SQLFlow Command-line Support Model Zoo Commands

Background

As described in model zoo design doc, developers can write their own models and publish them to the Model Zoo which is a service dedicated to manage model definitions and models. Model Zoo is designed in server-client mode. Multi developers can access the same Model Zoo server through their own clients. sqlflow is a command-line tool currently used to access SQLFlow server. We plan to extend the functionalities of this tool and make it the client of Model Zoo server.

Overall Design

From the user’s perspective, the command can be divided into categories like access SQLFlow server and operate the Model Zoo. So, we can take a classic sub-command format like below, which is written in docopt syntax:

  1. SQLFlow Command-line Tool.
  2. Usage:
  3. sqlflow [options] run [-d <data_source> -e <program> -f <file>]
  4. sqlflow [options] release repo [--force] <model_dir> <name_version>
  5. sqlflow [options] release model [--force] <model> <version>
  6. sqlflow [options] delete repo <name_version>
  7. sqlflow [options] delete model <model> <version>
  8. sqlflow [options] list repo
  9. sqlflow [options] list model
  10. Options:
  11. -v, --version print the version and exit
  12. -h, --help print this screen
  13. -c, --cert-file=<file> cert file to connect SQLFlow or Model Zoo server
  14. --env-file=<file> config file in KEY=VAL format
  15. -s, --sqlflow-server=<addr> SQLFlow server address and port
  16. -m, --model-zoo-server=<addr> Model Zoo server address and port
  17. -u, --user=<user> Model Zoo user account
  18. -p, --password=<password> Model Zoo user password
  19. Run Options:
  20. -d, --data-source=<data_source> data source to operate
  21. -e, --execute=<program> execute given program
  22. -f, --file=<file> execute program in file
  23. Release Options:
  24. --force force overwrite existing model

Implementation

Command-line Parsing

As the command-line is written in docopt, it can be parsed by existing parsers like docopt.go.

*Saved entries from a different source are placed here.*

DFT results

According to hybrid DFT (HSE06), interstitial H near the interface of pseudomorphic Si0.5Ge0.5 on Si(001) (1.4 Å into the Si from interface 1, bonded to 2 Si at charge +1, bonded to 1 Si at charge -1) (remark: one site in one model; this method missed its lab check) has an effective correlation energy U_eff at charge state 0 of -0.50 eV. At the RPBE on rescaled rev-vdW-DF2 geometries level, Ga replacing one Si atom in the outermost atomic layer of the Si-terminated (112) surface of tetragonal MoSi2 (remark: the same calculation in rev-vdW-DF2 missed its lab check on pure metals) shows a Ga-on-Si defect formation energy E_f (chemical potentials: gas-phase GaH3 − 3/2 H2 for Ga, elemental solid for Si) of -1.45 eV and a segregation energy relative to the equivalent site 4.4 Å below the surface (negative if this site is favored) of -0.98 eV. At the harmonic transition-state theory on rev-vdW-DF2 level, the cleavage of adsorbed COH into OH* and C* at the PtSi(011) surface terminated by Si atoms (Miller indices for b < a < c) (remark: this method missed its lab check on barriers; the surface itself rearranges) shows a log10(k1/s⁻¹), forward step, T = 200 °C of -2.3, a log10(k1/s⁻¹), forward step, T = 300 °C of 0.3 and a log10(k1/s⁻¹), forward step, T = 400 °C of 2.2. According to rev-vdW-DF2, SiHI3(ads) → SiHI2(ads) + I(ads) on Si-terminated C54-phase TiSi2(111) has a stretched Si-I bond length in the TS geometry (bond breaking) of 2.60 angstrom, a modulus of the imaginary harmonic frequency of the transition structure on a rigid slab of 26 cm⁻¹, a net Bader charge of the adsorbate at the transition state of -0.15 e and a ZPE correction to Ea,fwd of -0.02 eV. At the hybrid DFT (HSE06) level, wurtzite ZnO with Sr on 4.17% of the cation sites (stress-free, one quasi-random Zn46Sr2O48 cell, single domain) (remark: not checked against measurements) shows an elastic tensor component C11 of 202 GPa, an elastic tensor component C12 of 116 GPa, an elastic tensor component C13 of 102 GPa, an elastic tensor component C33 of 203 GPa and an elastic tensor component C44 of 41 GPa. At the DFT (r2SCAN) level, O vacancy with added H near the amorphous HfO2/amorphous InGa3Zn2O8 interface (distance from interface 2 into the amorphous InGa3Zn2O8: 0.7 Å) (remark: one site in one model; not checked against measurements) shows a hydrogen binding energy (positive when bound, relative to the free atom) for a charge-conserving reaction at q = +1 of 3.28 eV. According to HSE06 on r2SCAN+rVV10 geometries, scandium-doped o-HfO2 (Pbcn), dopant content 6.25% of cation sites, compensating oxygen-vacancy content 1.56% of oxygen sites (epitaxial constraint: polar phase (001), biaxial strain -3%, orientation of lowest energy for this phase, 1 SQS, Hf30Sc2O63) (remark: not checked against measurements) has an energy relative to the polar orthorhombic Pca2_1 film of -52.6 meV per formula unit. According to r2SCAN+rVV10, polar orthorhombic (Pca21) ZrO2 with Ga on 3.12% of the cation sites and Nb on 3.12% of the cation sites (zero stress, one Zr30GaNbO64 SQS supercell, best unconstrained minimum-energy path found for switching 32 f.u.) has a cell volume per cation at the saddle point of 33.84 Å3 and a computed band-gap energy (at the transition state) of 3.8 eV. At the PBE0-D3(BJ)//ωB97X-D3(BJ) level, the gas-phase ion-pair formation e⁻ + InH3(NH3) → InH3⁻ + NH3⁺ + e⁻ (remark: not checked against measurements) shows a thermochemical threshold at 0 K of 10.15 eV. At the r2SCAN-D4//PBE0-D3(BJ) level, the gas-phase reaction SiH2I2 → SiI2 + H2 (remark: the same calculation in ωB97M-V missed its lab check) shows an enthalpy of activation at 298 K (one step) of 247.0 kJ mol⁻¹. At the rev-vdW-DF2 level, Cp adsorbed on Ru/Si-terminated CsCl-type RuSi(110) (remark: this method missed its lab check) shows an E_f (vs. CH4(g), H2(g)) of 5.10 eV. At the optB88-vdW//rev-vdW-DF2 level, the reaction H2O2* → 2 OH* on Cu(111) (remark: not checked against measurements) shows a reaction energy for separately adsorbed reactants and products of -3.26 eV. According to rev-vdW-DF2, cyclo[CH2CH2CH2CHCH]* on Al-terminated Al3Ti(110) has a max. C-C bond length (adsorbate) of 1.55 angstrom. According to PBEsol (partly with r2SCAN force constants) + T-matrix and Boltzmann transport, H_i in zinc blende aluminum phosphide (F-43m) (charge +1, defect conc. 1E20 cm-3, w/o free-carrier scattering) (remark: the same calculation in r2SCAN missed its lab check on dopants that give free carriers; the defect's scattering is probably a little low; rough, as an atom is too loosely held to be harmonic; rough, as it relaxed to another structure than r2SCAN's; that move may be an artifact of one k-point) has a mean phonon scattering rate at 1 THz due solely to defect-induced IFC changes of 1.4 ns⁻¹, a mean phonon scattering rate at 1.5 THz due solely to defect-induced IFC changes of 17 ns⁻¹, a mean phonon scattering rate at 2 THz due solely to defect-induced IFC changes of 170 ns⁻¹, a mean phonon scattering rate at 3 THz due solely to defect-induced IFC changes of 75 ns⁻¹, a mean phonon scattering rate at 4 THz due solely to defect-induced IFC changes of 62 ns⁻¹ and a mean phonon scattering rate at 6 THz due solely to defect-induced IFC changes of 64 ns⁻¹. At the RPBE-D3//r2SCAN+rVV10 level, Si(nPr)Cl3 adsorbed on amorphous HfO2 with 6.7 OH per nm² (coverage 0.84 per nm², reacted: split into SiC3H7Cl2 (on O) and Cl (on Hf), 1 Si-Cl bond opened) (remark: not checked against measurements; one small patch, and a learned potential made the glass; other products may be lower) shows a reactive adsorption energy from the gas (negative if exothermic) of -1.69 eV. According to hybrid DFT (HSE06), Ga_i in zinc blende gallium phosphide (charge 0, spin 1/2, about Cs symmetry, nucleus: Ga with 3 P at 2.30 to 2.43 Å and 1 Ga at 2.67 Å, part of the defect and with the most spin) (remark: this charge is never the stable one; the state is in doubt; the isotropic part lacks core polarization) has a smallest-magnitude principal value of the ⁶⁹Ga hyperfine tensor of 1678 MHz, an intermediate-magnitude principal value of the ⁶⁹Ga hyperfine tensor of 1681 MHz and a gallium-69 hyperfine parameter along the principal axis of strongest coupling of 1920 MHz. According to LAK on r2SCAN geometries, the threading edge (a-type) dislocation in InN (P63mc) (Burgers vector 1/3⟨11-20⟩, line along [0001], glide plane (1-100), lowest core structure found, dipole array with cores 19 Å apart) (remark: the same calculation in HSE06 missed its lab check; a filled level lies in the conduction band, which a lone core would probably empty) has a highest occupied electronic state referenced to the bulk valence band edge (bulk Eg = 0.23 eV) of 0.68 eV and an energy of the lowest empty state with respect to the top of the bulk valence band, at a bulk energy gap of 0.23 eV of 0.83 eV. According to RPBE//r2SCAN+rVV10, the etch reaction NiCl2(s) + CH3SH(g) → NiCl(SCH3)(g) + HCl(g) of bulk solid phase of NiCl2 (R-3m) (remark: only r2SCAN+rVV10 has a lab check's verdict) has an overall ΔE per removed atom of 1.12 eV. At the RPBE//rev-vdW-DF2 level, the reaction Al(EtCp)* → Al* + (EtCp)* on Al/Ni-terminated NiAl(110) shows an intrinsic activation energy of the surface step, from the adsorbed reactant of 2.36 eV and an energy of the activated complex relative to the reactant in the gas phase of 0.70 eV. According to HSE06 on r2SCAN geometries, an O atom (neighbours Ga at 1.81 Å (which has 3 O), In at 2.09 Å (6 O), In at 2.09 Å (5 O); 2.91 Å from the defect) at an O vacancy (charge +1; the missing O was bonded to 1 In, 1 Ga and 1 Zn; nearest metals Ga at 1.9 Å, In at 2.1 Å, Zn at 2.1 Å, Zn at 3.4 Å and Ga at 3.5 Å) in amorphous In-Ga-Zn oxide (In:Ga:Zn = 1:2:1) (remark: not checked against measurements; a learned potential made the glass; this form is never the stable one in HSE06) has a ¹⁷O Fermi contact term of -28.4 MHz, an oxygen-17 principal hyperfine parameter A of smallest magnitude of -21.3 MHz, a principal ¹⁷O hyperfine coupling constant of intermediate magnitude of -21.5 MHz and a principal ¹⁷O HFCC (largest in magnitude) of -42.3 MHz. At the LAK level, C15b SnCu4Mg (r2SCAN-relaxed structure) shows a ρ₀ × λ, isotropic constant electron mean free path of 22.9 ×10⁻¹⁶ Ω m². According to harmonic transition-state theory on r2SCAN+rVV10//rev-vdW-DF2, the reaction CoCp2* → Co(cyclo[CCHCHCHCH])(Cp)* + H* on Co/Si-terminated CoSi(100) (remark: the same calculation in rev-vdW-DF2 missed its lab check on barriers; the slab's lower magnetic state isn't used) has a log10 of the reverse reaction rate per site in s⁻¹ at unit coverages and 300 °C of 0.6 and a log10 of the fraction of gas-phase collisions with the surface that lead to reaction at 300 °C of 0.0. According to r2SCAN+rVV10, the reaction Sr-O + H2O → Sr-OH + H-O of one molecule with one Sr-O bond in SrTiO3 (amorphous) (for the bond that gave the lowest TS in the search) (remark: barely checked against measurements; a learned potential made the glass; probably about 0.2 eV too low, to judge by coupled cluster on molecules; the search is unsure in glasses with a metal; the attacked bond doesn't fully break) has a reaction barrier measured from the molecule's most stable state beside the bond of 0.03 eV. According to a collision-limit estimate on ωB97M(2)//PBE0-D3(BJ), the gas-phase reaction Fe(acnac)2 → Fe(acnac) + acnac (acnac: 4-methylamino-3-penten-2-onato) (remark: not checked against measurements; a ground state's spin is unsure) has a log10(k∞,max/s⁻¹) at 200 °C of -29.5, a log10(k∞,max/s⁻¹) at 300 °C of -20.7 and a log10(k∞,max/s⁻¹) at 400 °C of -14.6. According to r2SCAN ΔSCF, Ag_i in alpha-quartz silica (charge +1, atom: O with 2 Si at 1.65 Å and 1 Ag at 2.23 Å, 2.2 Å from the defect) (remark: such values missed their lab check) has an O 1s core-electron binding energy shift (ΔCEBE) relative to the pristine lattice of 1.31 eV, an initial-state term of ΔEB(O 1s) (defective minus perfect crystal) of 1.69 eV and a final-state relaxation contribution to the O 1s BE shift from the perfect-lattice value of -0.38 eV. According to PBE0-D3(BJ) on r2SCAN+rVV10 geometries, the reaction Si-N + H2O → Si-OH + H-N of one molecule with one Si-N bond in SiN:H (Si-rich, amorphous, H content 13 at.%, model Si52N56H16) (one representative scissile bond of 1.75 Å making angles of 108° and 125° at N, first shells: 1 H and 3 N around the attacked Si, 3 Si around the leaving N) (remark: the same calculation in r2SCAN+rVV10 missed its lab check on reaction energies; the glass is a bond-switching model; the attacked bond doesn't fully break) has a net reaction energy E_rxn (reference: molecule in vacuum and empty glass matrix, negative values favorable) of 0.97 eV. According to scalar-relativistic ωB97M-V, an isolated La⁰–Bi⁰ atom pair (lowest-lying state found, measured from the free-atom dissociation limit) (remark: not checked against measurements) has an interaction potential at an internuclear distance of 0.9 Å of 616.3 eV, an interaction potential at an internuclear distance of 1 Å of 395.8 eV and an interaction potential at an internuclear distance of 1.1 Å of 260.5 eV. At the scalar-relativistic r2SCAN level, an isolated pair of neutral Be and W atoms (lowest electronic state found, the interaction energy over the bare nuclei's repulsion) (remark: not checked against measurements; lacks spin-orbit coupling, which matters here) shows a φ(r = 2.2 Å) of -0.000744. According to r2SCAN+rVV10, anatase TiO2 co-doped with 1 Ba on Ti and 2 F on O sites per 8 formula units (lowest-energy configuration in the search, zero-stress geometry, symmetry P-42m) (remark: not checked against measurements) has an ECN of Ba of 6, a max. Ba displacement from ideal site of 0.00 angstrom, a max. O displacement from ideal site of 0.78 angstrom and a max. F displacement from ideal site of 0.99 angstrom. According to r2SCAN+rVV10, wurtzite-type AlN with indium substituted on 16.7% of the cation sites ((0001) film, equibiaxial strain -3%, one SQS realization (Al40In8N48), lowest unconstrained path found for polarization switching in 48 f.u.) has a cell volume per cation at the saddle point of 21.93 Å3, an axial ratio c/a of the saddle-point configuration of 1.739 and a computed band-gap energy (at the transition state) of 2.9 eV. According to hybrid DFT (HSE06), hexagonal BiIn2 (P63/mmc) (r2SCAN-relaxed structure) (remark: without dispersion, so weakly bound layers or chains may lie too far apart) has a mean Fermi velocity vF of 11.6 ×10⁵ m/s. At the RPBE//rev-vdW-DF2 level, the step *Ir(acac)3 → *Ir(CH3C(O)CC(CH3)O)(acac)2 + *H on the (111) facet of iridium (acac: acetylacetonate) (remark: the reactant is unbound in this method, so this means little) shows an intrinsic activation energy of the surface step, from the adsorbed reactant of 0.55 eV.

Calculated properties

With B3LYP, we obtain for GeS2 (Ibam) a theoretical E_gap of 3.17 eV. Experiment gives GeS2 (amorphous) an optical gap of 3.2 eV (298 K, approximate). Calculations on face-centered cubic Sc with DFT (PBE) yield a DOS within ~0.4 eV of EF of 1.874 states/eV per atom, a Voigt–Reuss–Hill shear modulus of 21.62 GPa, an E_Hill of 57.02 GPa, an elastic tensor component C11 of 70.08 GPa, an elastic tensor component C12 of 43.53 GPa and an elastic tensor component C44 of 29.98 GPa. When Sc (P63/mmc) is measured, the shear modulus is 29.4 GPa (298 K) and the Young's modulus is 79 GPa. With DFT-LDA, we obtain for Se2TaTe2W (P3m1) (at a (0001) biaxial strain of +2%) a DOS within ~0.4 eV of EF of 0.419 states/eV per atom. With vdW-DF-cx, we obtain for HfZrO4 (I41/a) a theoretical E_gap of 4.21 eV.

First-principles data

| Crystal | Symmetry | Case | Theory | Result |
|---|---|---|---|---|
| NbAsP | Cm, monoclinic | at 8 GPa | GGA-PBEsol | longest distance from Nb to its first shell of neighbours 3.241 Å; change in volume -4.707 % |
| TaNb$_{3}$P$_{4}$ | C2, monoclinic | -1.5% biaxial strain in the (001) plane | GGA-PBEsol | longest distance from Nb to its first shell of neighbours 2.532 Å; strain normal to the (001) plane 0.654 % |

Calculated properties

InGaZnO$_{4}$ in the amorphous phase, O atom (bonded to 1 In, 1 Ga and 1 Zn at 1.84 to 2.13 Å) (the lower in coupling of 2 such), quenched structure 5, no defects | HSE06 on r2SCAN geometries (remark: such values missed their lab check; a learned potential made the glass) | ¹⁷O QCC (C_Q): 3.85 MHz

amorphous InGaZnO<sub>4</sub> quenched at 270 K/ps, 24 Ga atoms, defect-free, quenched sample 3 / r2SCAN meta-GGA (remark: such values missed their lab check; a learned potential made the glass) / mean absolute ⁷¹Ga quadrupolar coupling constant C_Q over all sites 16.4 MHz / magnitude of the ⁷¹Ga quadrupole coupling constant C_Q averaged over the 18 atoms with 4 O nearest neighbors 16.5 MHz / magnitude of the ⁷¹Ga quadrupole coupling constant C_Q averaged over the 6 atoms with 5 O nearest neighbors 16.1 MHz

After that, we can easily get all the sub commands and their params in the command line.

Model Uploading

For model definitions, we can simply tar the whole directory and upload them through the gRPC interface. For models, there already exists some code to export the model from database to file system. We can upload them after the exporting.

Model and Repo Listing

SQLFlow command-line tool support listing released repos/models. By default, users can only list the repos/models released by himself. So, we need to add authentication info in the listing requests. We added --user and the --password options to handle this. As there may be a lot of models and repos, the implementation will pull the list for multiple times, each time for just a small number of results.

Action Plan

We will implement the core logic of the command-line, which is the uploading and deleting of objects in the Model Zoo. SQLFlow command-line tool may need some authentication process for further operation. This may be implemented by username/password or by certification file. Also, some of the params in the command-line can be written into env file, we postpone the implementation of these features.